Cross Validation Training/Validation Splits with Characters/Factor Columns

Designed to handle cross-validation on models like randomForest, ranger, glmnet, etc., where the model matrix of newdata must match eactly the model matrix of the training dataset, this function intends to answer the need "The training datasets need to have every level of every discrete-type column that appears in the data."

Usage

cv_character_and_factors_schema(
  data,
  n_folds = 5,
  cv_sl_mode = TRUE,
  check_validation_datasets_too = TRUE
)

Arguments

data: Data to use in training a `super_learner`.
n_folds: The number of cross-validation folds to use in constructing the `super_learner`.
cv_sl_mode: A binary (default: TRUE) indicator for if the output training/validation data lists will be used inside another `super_learner` call. If so, then the training data needs to have every level appear at least twice so that the data can be put into further training/validation splits.
check_validation_datasets_too: Enforce that the validation datasets produced also have every level of every character / factor type column present. This is particularly useful for learners like `glmnet` which require that the `newx` have the exact same shape/structure as the training data, down to binary indicators for every level that appears.

Value

A list of two lists ($training_data and $validation_data) which are each lists of length n_folds. In each of those entries is a data.frame that contains the nth training or validation fold of the data.

a named list of two lists, each being a list of `n_folds` data frames.

Details

The fundamental idea is to check if the unique levels of character and/or factor columns are represented in every training dataset.

Above and beyond this, this function is designed to support cv_super_learner, which inherently involves two layers of cross-validation.
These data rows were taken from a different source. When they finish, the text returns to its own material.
This document contains no calculations or measurements, only machine-learned estimates of what each named method would give. Some random noise has been added.

The ML-predicted HSE06 number for the association energy (energy released on pairing, with all species neutral) of La on the Ge sublattice paired with an extra Ni atom between lattice sites at nearest-neighbour distance in germanium is 1.7 eV.
With exchange and correlation described by ML-predicted HSE06, the interstitial trapping energy for an interstitial Sc atom trapped by the dopant-decorated vacancy Sb4V in Si (remark: all defects neutral) is 1.27 eV.
With ML-predicted HSE06, the neutral-pair binding energy (positive when the pair is more stable than its separate neutral parts) for a pair of adjacent defects in silicon comprising one O atom in place of a host Si atom and an interstitial Pd atom is about 2.17 eV.
The ML-predicted HSE06 number for the neutral-pair binding energy of the Co_Si substitutional defect as a nearest neighbour of Sb at a site normally held by Si in SiGe, ordered as zinc blende (the real alloy is random) is 1.38 eV.
Note that the ML-predicted HSE06 binding energy (energy released when two neutral defects form a neutral pair) for Ru occupying one Ge site and the Br-on-Si substitution side by side in SiGe, ordered as zinc blende (the real alloy is random) is 1.96 eV.
The predicted complex binding energy (sum of the two neutral formation energies minus that of the neutral pair) for a single Au interstitial and substitutional In on the Ge site in adjacent positions in the SiGe (F-43m) lattice, using ML-predicted HSE06, is 0.8 eV.
The table lists the ML-predicted HSE06 capture energy (drop in energy on adding one neutral interstitial to the neutral cluster) for the vacancy-dopant cluster C3V in silicon with a single Cu interstitial attached as 3.3 eV.
Modelling a monovacancy with one Sb substituted in its first shell in Ge with the Mn interstitial attached with ML-predicted HSE06, one finds that the interstitial binding energy (relative to the existing neutral cluster and a distant neutral interstitial, positive if bound) is about 3.5 eV.
ML-predicted HSE06 | one Ba atom in place of a host Ge atom next to Fe at an interstitial site in SiGe | binding energy (energy released when two neutral defects form a neutral pair) | about 2.6 eV
Density functional theory with ML-predicted HSE06 puts the association energy (energy released on pairing, with all species neutral) for P at a site normally held by Si and S occupying one Si site in adjacent positions in the SiGe, ordered as zinc blende (the real alloy is random) lattice at 0.55 eV.
ML-predicted HSE06 pair binding energy for substitutional Hf on the Si site next to substitutional Co on the Si site in silicon (remark: all defects neutral): about 1.93 eV.
The ML-predicted HSE06 result for the defect binding energy (pair and separate parts all uncharged, positive means bound) of the first-neighbour pair formed by Hf substituting for Si and the Au interstitial in SiGe is 2.0 eV.
System: germanium containing an extra Ag atom between lattice sites attached to the S4V complex (remark: all defects neutral); functional: ML-predicted HSE06; interstitial trapping energy: 2.17 eV.
The ML-predicted HSE06 result for the defect binding energy (pair and separate parts all uncharged, positive means bound) of a defect pair in SiGe, ordered as zinc blende (the real alloy is random) with the Co_Ge substitutional defect next to a single Co atom replacing Ge is 0.51 eV.
The ML-predicted HSE06 data give the interstitial trapping energy (energy before capture minus energy after, neutral charge states throughout) for the complex formed when the Co interstitial joins the As3V complex in germanium as 3.2 eV.
The interstitial trapping energy that ML-predicted HSE06 assigns to an extra Cu atom between lattice sites trapped by a dopant-vacancy complex of composition AlV in germanium (remark: all defects neutral) is 2.71 eV.
Estimated pair dissociation energy (energy needed to split the neutral pair into isolated neutral defects) for one Pt atom in place of a host Si atom next to the Co_Si substitutional defect in silicon (ML-predicted HSE06): 0.60 eV.

Surrogate-model predictions

Formula & Space group & Case & Functional & Remark & Result \\
\hline
2H-WS$_{2}$ & - & defect pair of the Cr interstitial and W-site Al & estimated HSE06 & shallow levels aren't counted & (−/0) level relative to the valence band maximum 0.4 eV \\
α-Al$_{2}$O$_{3}$ & R-3c & defect pair of O-site Ga and Al-site Cu & ML-estimated HSE06 & shallow levels aren't counted & (2−/−) level relative to the valence band maximum 5.06 eV \\
m-ZrO$_{2}$ & - & defect pair of O-site Cl and Zr-site Ba & estimated HSE06 & shallow levels aren't counted & (−/+) level relative to the valence band maximum 1.47 eV \\
HfSiO$_{4}$ & I4$_{1}$/amd & defect pair of a Si vacancy and Si-site Sb & ML-predicted HSE06 & shallow levels aren't counted & (3−/0) level relative to the valence band maximum 2.81 eV \\
ceria (CeO$_{2}$) & Fm-3m & defect pair of an O vacancy and Ce-site Sn & ML-predicted HSE06 & shallow levels aren't counted & (0/2+) level relative to the valence band maximum 2.68 eV \\
beta-Ga2O3 & C2/m & interstitial Co next to interstitial Ni & surrogate HSE06 & shallow levels aren't counted & (+/2+) level relative to the valence band maximum 2.84 eV \\
monoclinic HfO2 & P21/c & interstitial Be next to interstitial Ni & estimated HSE06 & shallow levels aren't counted & (3+/4+) level relative to the valence band maximum 1.86 eV \\
wurtzite GaN & - & defect pair of the Cl interstitial and Ga-site Mg & ML-estimated HSE06 & shallow levels aren't counted & (−/0) level relative to the valence band maximum 2.88 eV \\
wurtzite BeO & P6$_{3}$mc & defect pair of Be-site In and O-site I & ML-HSE06 & shallow levels aren't counted & (0/2+) level relative to the valence band maximum 6.11 eV \\
h-BN & P63/mmc & F on N's site next to K on B's site & estimated HSE06 & shallow levels aren't counted & (2−/−) level relative to the valence band maximum 4.85 eV \\
quartz (SiO$_{2}$) & P3$_{2}$21 & defect pair of the Cu interstitial and Si-site Na & estimated HSE06 & shallow levels aren't counted & (−/0) level relative to the valence band maximum 2.73 eV \\
4H-SiC & P6$_{3}$mc & defect pair of the Ni interstitial and C-site vanadium & ML-predicted HSE06 & shallow levels aren't counted & (−/0) level relative to the valence band maximum 2.62 eV \\
zinc-blende ZnSe & F-43m & In on Zn's site next to Si on Zn's site & ML-HSE06 & shallow levels aren't counted & (+/3+) level relative to the valence band maximum 1.59 eV \\
ordered Hf$_{0.5}$Zr$_{0.5}$O$_{2}$ & Pc & defect pair of Zr-site Y and O-site As, an ordered alloy & estimated HSE06 & shallow levels aren't counted & (4+/6+) level relative to the valence band maximum 1.22 eV \\
bixbyite In2O3 & Ia-3 & Cl on O's site next to a vacancy of In & ML-predicted HSE06 & shallow levels aren't counted & (0/+) level relative to the valence band maximum 1.78 eV \\
wurtzite AlN & P63mc & Fe on Al's site next to O on N's site & surrogate HSE06 & shallow levels aren't counted & (2−/0) level relative to the valence band maximum 5.42 eV \\
Si$_{2}$N$_{2}$O & Cmc2$_{1}$ & defect pair of an O interstitial and N-site F & ML-HSE06 & shallow levels aren't counted & (0/+) level relative to the valence band maximum 1.6 eV \\
α-SnO & P4/nmm & defect pair of Sn-site Sr and Sn-site Na & surrogate HSE06 & shallow levels aren't counted & (−/0) level relative to the valence band maximum 0.16 eV \\
diamond-cubic Ge & Fd-3m & defect pair of substitutional S and substitutional P & ML-HSE06 & shallow levels aren't counted & (−/+) level relative to the valence band maximum 0.74 eV \\
zinc-blende InP & F-43m & defect pair of In-site Sr and In-site Cd & estimated HSE06 & shallow levels aren't counted & (2−/0) level relative to the valence band maximum 0.41 eV \\
c-Si & - & defect pair of the Cl interstitial and substitutional Pd & ML-predicted HSE06 & shallow levels aren't counted & (0/+) level relative to the valence band maximum 0.58 eV \\
rutile TiO$_{2}$ & - & defect pair of O-site P and Ti-site Mn & surrogate HSE06 & shallow levels aren't counted & (7+/8+) level relative to the valence band maximum 0.56 eV \\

As a result, more stringent conditions are specified when the `cv_sl_mode` is enabled. For convenience this mode is enabled by default

Examples


if (FALSE) { # \dontrun{
require(palmerpenguins)
training_validation_splits <- cv_character_and_factors_schema(
  palmerpenguins::penguins)

# we can see the population breakdown across all the training
# splits:
sapply(training_validation_splits$training_data, function(df) {
  table(df$species)
  })
# notably, none of them are empty! this is crucial for certain
# types of learning algorithms that must see all levels appear in the
# training data, like random forests.

# certain models like glmnet require that the prediction dataset
# newx have the _exact_ same shape as the training data, so it
# can be important that every level appears in the validation data
# as well.  check that by looking into these types of tables:
sapply(training_validation_splits$validation_data, function(df) {
  table(df$species)
  })

# if you don't need this level of stringency, but you just want
# to make cv_splits where every level appears in the training_data,
# you can do so using the check_validation_datasets_too = FALSE
# argument.
penguins_small <- palmerpenguins::penguins[c(1:3, 154:156, 277:279), ]
penguins_small <- penguins_small[complete.cases(penguins_small),]

training_validation_splits <- cv_character_and_factors_schema(
  penguins_small,
  cv_sl_mode = FALSE,
  n_folds = 5,
  check_validation_datasets_too = FALSE)

sapply(training_validation_splits$training_data, function(df) {
  table(df$species)
  })

# now you can see plenty of non-appearing levels in the validation data:
sapply(training_validation_splits$validation_data, function(df) {
  table(df$species)
  })
} # }